In the banana game text, what must the largest number rolled be for player 2 to get the banana?

### Text shown
* * * * * * *
A thought experiment in probability by Leonardo Barichello: two people are stranded on an island with only one banana to eat. To decide who gets it, they agree to play a game. Each of them will roll a fair 6-sided die. If the largest number rolled is a 1, 2, 3 or 4, then player 1 gets the banana. If the largest number rolled is a 5 or 6, then player 2 gets it. Which player has the better chance?
* * * * * * *
### Extracted entries
F 2.499 2.951 6.812
F 8.819 6.657 6.812
F 3.168 10.36 6.813
F -0.054 2.424 6.918
F 6.268 6.127 6.92
F 0.618 9.832 6.919
F 1.662 0.015 7.116
F 7.983 3.722 7.116
F 2.332 7.427 7.116
F 10.669 0.321 7.457
F 5.018 4.027 7.457
F -0.633 7.733 7.457
Zr 9.733 2.516 7.792
Zr 4.082 6.221 7.793
Zr -1.568 9.925 7.79
O 4.276 0.652 7.855
O -1.375 4.358 7.854
O 4.945 8.062 7.856
Zr 6.382 0.217 8.083
Zr 0.73 3.923 8.081
Zr 7.05 7.628 8.082
Zr 3.832 2.529 8.253
Zr -1.818 6.235 8.253
Zr 4.502 9.94 8.254
F 8.421 0.907 8.529
F 2.77 4.612 8.528
F -2.88 8.319 8.529
Zr 0.496 0.382 8.725
Zr 6.815 4.087 8.724
Zr 1.165 7.793 8.724
F 1.828 2.098 8.913
F 8.149 5.802 8.914
F 2.499 9.507 8.915
O 5.924 2.207 8.965
O 0.273 5.912 8.964
O 6.593 9.617 8.966
O -0.662 2.122 9.224
O 5.658 5.827 9.225
O 0.008 9.533 9.225
O 8.57 3.279 9.473
O 2.92 6.984 9.473
O -2.73 10.69 9.473
O 3.838 2.99 10.201
O -1.81 6.62 10.209
O 4.524 10.384 10.18
O 6.602 0.244 10.486
O 0.983 3.914 10.505
O 7.365 7.657 10.528
O 0.243 0.275 10.809
O 6.538 4.013 10.845
O 0.886 7.711 10.829
Zr 5.514 2.049 11.143
Zr -0.068 5.698 11.12
Zr 6.228 9.417 11.117
O 4.933 7.867 11.205
Zr -0.319 2.289 11.338
Zr 0.37 9.766 11.316
O 4.213 0.471 11.352
Zr 6.052 6.074 11.363
O 9.668 1.734 11.528
O -1.342 4.104 11.509
Zr 2.969 7.26 11.541
Zr -2.715 10.967 11.544
Zr 8.592 3.569 11.561
O 4.107 5.452 11.628
O -1.598 9.164 11.586
Zr 8.377 0.168 11.685
Zr 2.757 3.892 11.774
Zr -2.878 7.56 11.767
O 2.412 9.349 12.028
O 1.754 1.974 12.1
O 8.124 5.621 12.069
O 7.27 1.978 12.327
O 1.703 5.686 12.294
O -3.993 9.405 12.422
O -1.136 6.634 12.641
O 5.142 10.33 12.619
O 4.406 2.908 12.715
O -0.36 1.429 13.367
O 6.158 6.5 13.408
O 0.473 10.167 13.394
O 3.516 7.719 13.555
O 8.725 3.713 13.653
O 8.095 0.079 13.822
O -2.421 11.11 13.767
O -3.18 7.37 13.929
O 2.33 3.709 14.009
F 0.928 7.578 13.982
F 6.279 3.938 14.061
Zr 2.317 9.284 14.173
Zr 1.399 1.791 14.253
F 0.051 5.049 14.301
Zr 7.821 5.475 14.26
Zr 10.381 0.021 14.418
F 5.589 1.462 14.546
Zr 7.834 2.095 14.579
Zr -1.102 6.891 14.593
F 6.401 8.926 14.598
Zr 4.353 3.464 14.678
O -1.339 8.87 14.815
Zr -3.398 9.305 14.752
O 4.002 5.429 14.913
Zr -0.627 10.828 14.947
Zr 1.905 5.693 14.994
Zr 4.966 7.273 15.027
O 9.594 1.561 15.231
F 4.152 9.535 15.329
F -4.601 11.054 15.296
F 3.338 1.753 15.429
F -2.409 5.629 15.519
F 0.595 2.507 15.825
F 6.651 6.118 15.793
F 2.658 7.516 15.789
F 1.095 9.955 15.81
F 7.79 3.806 15.964
F 0.252 6.619 16.128
F -2.226 10.572 16.238
F 7.162 1.449 16.412
F -3.716 8.414 16.398
F 5.222 3.363 16.484
F 2.044 4.688 16.581
F 5.06 7.68 16.881
H 5.128 0.587 17.302
H -1.36 3.299 17.588
Zr 7.012 3.065 17.947
H 10.067 0.906 18.06
H 9.506 4.548 18.198
C 4.841 0.794 18.346
H 3.8 1.147 18.351
C 9.929 3.561 18.409
N 8.874 2.571 18.562
F 6.779 4.82 18.694
C 9.391 1.255 18.857
N 5.761 1.758 18.885
H -0.103 10.948 18.877
H 8.577 0.535 18.953
H -1.448 3.65 19.328
H 9.968 1.25 19.792
C 5.535 2.026 20.296
H 4.516 2.39 20.487
H 6.23 2.793 20.655
H 5.699 1.128 20.905

A slab (C4F46H12N2O48Zr36), relaxed in r2SCAN+rVV10 with the first 48 atoms held:
148
Lattice="11.9703 0 0 -4.9808 11.1149 0 0 0 30" pbc="T T F"
F 9.416 1.998 6.005
F 3.769 5.708 6.004
F -1.879 9.416 6
F 6.556 1.361 6.582
F 0.907 5.067 6.582
F 7.224 8.771 6.582
F 2.499 2.951 6.812
F 8.819 6.657 6.812
F 3.168 10.36 6.813
F -0.054 2.424 6.918
F 6.268 6.127 6.92
F 0.618 9.832 6.919
F 1.662 0.015 7.116
F 7.983 3.722 7.116
F 2.332 7.427 7.116
F 10.669 0.321 7.457
F 5.018 4.027 7.457
F -0.633 7.733 7.457
Zr 9.733 2.516 7.792
Zr 4.082 6.221 7.793
Zr -1.568 9.925 7.79
O 4.276 0.652 7.855
O -1.375 4.358 7.854
O 4.945 8.062 7.856
Zr 6.382 0.217 8.083
Zr 0.73 3.923 8.081
Zr 7.05 7.628 8.082
Zr 3.832 2.529 8.253
Zr -1.818 6.235 8.253
Zr 4.502 9.94 8.254
F 8.421 0.907 8.529
F 2.77 4.612 8.528
F -2.88 8.319 8.529
Zr 0.496 0.382 8.725
Zr 6.815 4.087 8.724
Zr 1.165 7.793 8.724
F 1.828 2.098 8.913
F 8.149 5.802 8.914
F 2.499 9.507 8.915
O 5.924 2.207 8.965
O 0.273 5.912 8.964
O 6.593 9.617 8.966
O -0.662 2.122 9.224
O 5.658 5.827 9.225
O 0.008 9.533 9.225
O 8.57 3.279 9.473
O 2.92 6.984 9.473
O -2.73 10.69 9.473
O 3.838 2.974 10.207
O -1.799 6.628 10.195
O 4.514 10.373 10.208
O 6.632 0.236 10.521
O 0.988 3.92 10.53
O 7.339 7.675 10.518
O 0.235 0.277 10.812
O 6.538 4.005 10.844
O 0.901 7.715 10.834
Zr -0.07 5.693 11.123
Zr 5.505 2.044 11.157
Zr 6.207 9.45 11.175
O 4.22 0.466 11.335
Zr 6.048 6.081 11.321
O 4.92 7.879 11.275
Zr 0.393 9.774 11.321
Zr -0.32 2.288 11.352
O 9.655 1.74 11.519
Zr 8.593 3.569 11.544
O -1.356 4.108 11.493
Zr 2.964 7.251 11.534
Zr -2.71 10.963 11.53
O 4.092 5.449 11.577
O -1.575 9.165 11.575
Zr -2.874 7.577 11.727
Zr 8.424 0.15 11.755
Zr 2.785 3.876 11.798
* * * * * * *
### The completed task
A 5 or 6.